Disaster recovery (DR) is about preparing for and recovering from a disaster. Any event that has a negative impact on a company’s business continuity or finances could be termed as a disaster. This includes hardware or software failure, a network outage, a power outage, physical damage to a building like fire or flooding, human error or some other significant event.
To minimize the impact of a disaster, companies invest time and resources to plan and prepare, to train employees, and to document and update processes. The amount of investment for DR planning for a particular system can vary depending on the cost of a potential outage.
Two common industry terms for disaster planning:
- Recovery time objective: According to AWS, RTO is the time it takes after a disruption to restore a business process to its service level, as defined by the operational level agreement (OLA). For example, if a disaster occurs at 12:00 PM (noon) and the RTO is eight hours, the DR process should restore the business process to the acceptable service level by 8:00 PM.
- Recovery point objective: According to AWS, RPO is the acceptable amount of data loss measured in time. For example, if a disaster occurs at 12:00 PM (noon) and the RPO is one hour, the system should recover all data that was in the system before 11:00 AM. Data loss will be in the span of a one hour, between 11:00 AM and 12:00 PM (noon).
Traditional disaster recovery practices,
1. Suitable capacity to scale the environment.
In traditional environment, best practice to recover from disaster is to buy suitable or large amount of servers and keep them in sync with each other also enough server capacity to run all mission-critical services including storage appliances for the supporting data and servers to run applications and backend services such as user authentication, Domain Name System (DNS), Dynamic Host Configuration Protocol (DHCP), monitoring and alerting.
2. Support for repairing, replacing and refreshing the infrastructure.
To handle large and multiple servers at a time, the user needs all support to maintain them.

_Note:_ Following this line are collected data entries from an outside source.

Relaxed crystal structures

Ba4Ta2O9 (P-3m1), relaxed in r2SCAN:
{"group": "P-3m1", "cell": {"a": 5.933, "c": 8.288}, "sites": [["Ba", "1a", 0, 0, 0], ["Ba", "2d", "1/3", "2/3", 0.2607], ["Ba", "1b", 0, 0, 0.5], ["Ta", "2d", "1/3", "2/3", 0.8404], ["O", "3e", 0.5, 0, 0], ["O", "6i", 0.175, 0.825, 0.7248]]}

Ba4Ta2O9 (P-3m1), relaxed in PBEsol:
{"group": "P-3m1", "cell": {"a": 5.883, "c": 8.287}, "sites": [["Ba", "1a", 0, 0, 0], ["Ba", "2d", "1/3", "2/3", 0.2561], ["Ba", "1b", 0, 0, 0.5], ["Ta", "2d", "1/3", "2/3", 0.8399], ["O", "3e", 0.5, 0, 0], ["O", "6i", 0.1732, 0.8268, 0.7253]]}

Ba4Bi2O9 (P-3m1), relaxed in r2SCAN:
{"group": "P-3m1", "cell": {"a": 6.107, "c": 8.35}, "sites": [["Ba", "1a", 0, 0, 0], ["Ba", "2d", "1/3", "2/3", 0.2678], ["Ba", "1b", 0, 0, 0.5], ["Bi", "2d", "1/3", "2/3", 0.8384], ["O", "3e", 0.5, 0, 0], ["O", "6i", 0.1679, 0.8321, 0.7167]]}

Ba3SrPa2O9 (P-3m1), relaxed in r2SCAN:
{"group": "P-3m1", "cell": {"a": 6.347, "c": 7.765}, "sites": [["Ba", "1a", 0, 0, 0], ["Ba", "2d", "1/3", "2/3", 0.359], ["Sr", "1b", 0, 0, 0.5], ["Pa", "2d", "1/3", "2/3", 0.8369], ["O", "3e", 0.5, 0, 0], ["O", "6i", 0.178, 0.822, 0.6774]]}

CsBa2YPa2O9 (P-3m1), relaxed in r2SCAN:
{"group": "P-3m1", "cell": {"a": 6.264, "c": 7.606}, "sites": [["Cs", "1a", 0, 0, 0], ["Ba", "2d", "1/3", "2/3", 0.3505], ["Y", "1b", 0, 0, 0.5], ["Pa", "2d", "1/3", "2/3", 0.8316], ["O", "3e", 0.5, 0, 0], ["O", "6i", 0.1771, 0.8229, 0.6572]]}

CsBa2InPa2O9 (P-3m1), relaxed in r2SCAN:
{"group": "P-3m1", "cell": {"a": 6.168, "c": 7.574}, "sites": [["Cs", "1a", 0, 0, 0], ["Ba", "2d", "1/3", "2/3", 0.3494], ["In", "1b", 0, 0, 0.5], ["Pa", "2d", "1/3", "2/3", 0.8278], ["O", "3e", 0.5, 0, 0], ["O", "6i", 0.1734, 0.8266, 0.6552]]}

CsBa2LuPa2O9 (P-3m1), relaxed in r2SCAN:
{"group": "P-3m1", "cell": {"a": 6.216, "c": 7.594}, "sites": [["Cs", "1a", 0, 0, 0], ["Ba", "2d", "1/3", "2/3", 0.3497], ["Lu", "1b", 0, 0, 0.5], ["Pa", "2d", "1/3", "2/3", 0.8297], ["O", "3e", 0.5, 0, 0], ["O", "6i", 0.175, 0.825, 0.6559]]}

Ba4Nb2O9 (P-3m1), relaxed in r2SCAN:
{"group": "P-3m1", "cell": {"a": 5.941, "c": 8.319}, "sites": [["Ba", "1a", 0, 0, 0], ["Ba", "2d", "1/3", "2/3", 0.2539], ["Ba", "1b", 0, 0, 0.5], ["Nb", "2d", "1/3", "2/3", 0.8375], ["O", "3e", 0.5, 0, 0], ["O", "6i", 0.1747, 0.8253, 0.7251]]}

K2Ba2Te2O9 (P-3m1), relaxed in r2SCAN:
{"group": "P-3m1", "cell": {"a": 5.887, "c": 7.533}, "sites": [["K", "1a", 0, 0, 0], ["Ba", "2d", "1/3", "2/3", 0.3282], ["K", "1b", 0, 0, 0.5], ["Te", "2d", "1/3", "2/3", 0.8404], ["O", "3e", 0.5, 0, 0], ["O", "6i", 0.1809, 0.8191, 0.706]]}

CsNaBa2U2O9 (P-3m1), relaxed in r2SCAN:
{"group": "P-3m1", "cell": {"a": 6.216, "c": 7.458}, "sites": [["Cs", "1a", 0, 0, 0], ["Ba", "2d", "1/3", "2/3", 0.3549], ["Na", "1b", 0, 0, 0.5], ["U", "2d", "1/3", "2/3", 0.8326], ["O", "3e", 0.5, 0, 0], ["O", "6i", 0.1858, 0.8142, 0.6687]]}

CsBa2InPa2O9 (P3m1), relaxed in r2SCAN:
{"group": "P3m1", "cell": {"a": 6.184, "c": 7.526}, "sites": [["Ba", "1a", 0, 0, 0.015], ["Cs", "1b", "1/3", "2/3", 0.3616], ["Ba", "1c", "2/3", "1/3", 0.682], ["In", "1a", 0, 0, 0.5208], ["Pa", "1b", "1/3", "2/3", 0.8477], ["Pa", "1c", "2/3", "1/3", 0.2], ["O", "3d", 0.5056, 0.4944, 1.0117], ["O", "3d", 0.1615, 0.8385, 0.7033], ["O", "3d", 0.8318, 0.1682, 0.3576]]}

CsBa2InPa2O9 (Amm2), relaxed in r2SCAN:
{"group": "Amm2", "cell": {"a": 4.389, "b": 6.166, "c": 18.493}, "sites": [["In", "2a", 0, 0, 0], ["Pa", "2a", 0, 0, 0.3331], ["Pa", "2a", 0, 0, 0.6631], ["Ba", "2b", 0.5, 0, 0.5006], ["Cs", "2b", 0.5, 0, 0.1574], ["Ba", "2b", 0.5, 0, 0.8481], ["O", "2b", 0.5, 0, 0.9888], ["O", "2b", 0.5, 0, 0.3417], ["O", "2b", 0.5, 0, 0.6609], ["O", "4d", 0, 0.2678, 0.0777], ["O", "4d", 0, 0.2626, 0.2532], ["O", "4d", 0, 0.2476, 0.413]]}

CsBa2InPa2O9 (P4/mmm), relaxed in r2SCAN:
{"group": "P4/mmm", "cell": {"a": 4.374, "c": 13.034}, "sites": [["In", "1a", 0, 0, 0], ["Pa", "2g", 0, 0, 0.3279], ["Ba", "2h", 0.5, 0.5, 0.1423], ["Cs", "1d", 0.5, 0.5, 0.5], ["O", "2f", 0, 0.5, 0], ["O", "2g", 0, 0, 0.1679], ["O", "4i", 0, 0.5, 0.3188], ["O", "1b", 0, 0, 0.5]]}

3. Network infrastructure such as firewalls, routers, switches and load balancers.
Disaster recovery cannot be completed without network infrastructure, in traditional environment user has to buy and configure network appliances according to their production environment.
Disaster recovery with AWS
1. Backup and Restore
In most traditional environments, data is backed up to disks and sent off-site regularly. Customer’s recovery time will be the longest using this method. Amazon S3 is an ideal solution to backup data, as it is designed to provide 99.999999999% durability of objects over a given year. Transferring data to and from Amazon S3 is typically done via the network and is therefore accessible from any location.
The AWS Storage Gateway service enables snapshots of customer’s on premise data volumes to be transparently copied into Amazon S3 for backup. They can subsequently create local volumes or AWS EBS volumes from these snapshots.
The backup of customer’s data is only half of the story. Recovery of data in a disaster scenario needs to be tested and achieved quickly. Customers should ensure that their systems are configured to appropriate retention of data, security of data and have tested their data recovery processes.
Key steps for backup and restore:
- Select an appropriate tool or method to back up your data into AWS.
- Ensure that you have an appropriate retention policy for this data.
- Ensure that appropriate security measures are in place for this data, including encryption and access policies.
- Regularly test the recovery of this data and restoration of your system.
2. Pilot Light for Simple Recovery into AWS
The second potential approach is Pilot Light, where the data is mirrored, the environment is scripted as a template and a minimal version of the system is always running in a different region. The core element of the system is
- Database: – It is always activated for data replication and for the other layers
- AMI: – These are created and updated periodically.Figure 2: The Pilot Light approach
The Pilot Light approach reduces the RTO and RPO also provide the ease of just turning on the resources. Amazon Cloud formation can be used to automate the provisioning of services.
In the case of a disaster, the environment can be built out and scaled using the backed-up Amazon machine images (AMIs) around the pilot light.
3. Warm Standby Solution in AWS
The next level of the Pilot Light approach is the Warm Standby. It ensures that the recovery time is reduced to almost zero by always running a scaled down version of a fully functional environment. During the recovery phase, in case the production system fails, the standby infrastructure is scaled up to be in line with the production environment and DNS records are updated to route all traffic to the new AWS environment.
Essentially a smaller version of customer’s full production environment is being run here so this approach reduces RTO and RPO but incurs a higher cost as services are running 24/7.
4. Multi-Site Solution deployed on AWS and On-Site
As the optimum technique in backup and disaster recovery, Multi-Site duplicates the environment and there is always another environment serving live traffic running in a different region in an active-active configuration.
Figure 4: Multi site solution on AWS
Amazon Route 53, is used to route production traffic to the different sites. A proportion of traffic will go to your infrastructure in AWS, and the remainder will go to your on-site infrastructure.
Many options and variations for DR exist. This blog highlights some of the common scenarios, ranging from the simple backup-restore solution for fault tolerant, multi-site solutions. AWS gives you fine-grained control and many building blocks to build the appropriate DR solution. AWS services are available on-demand and customers pay only for what they use.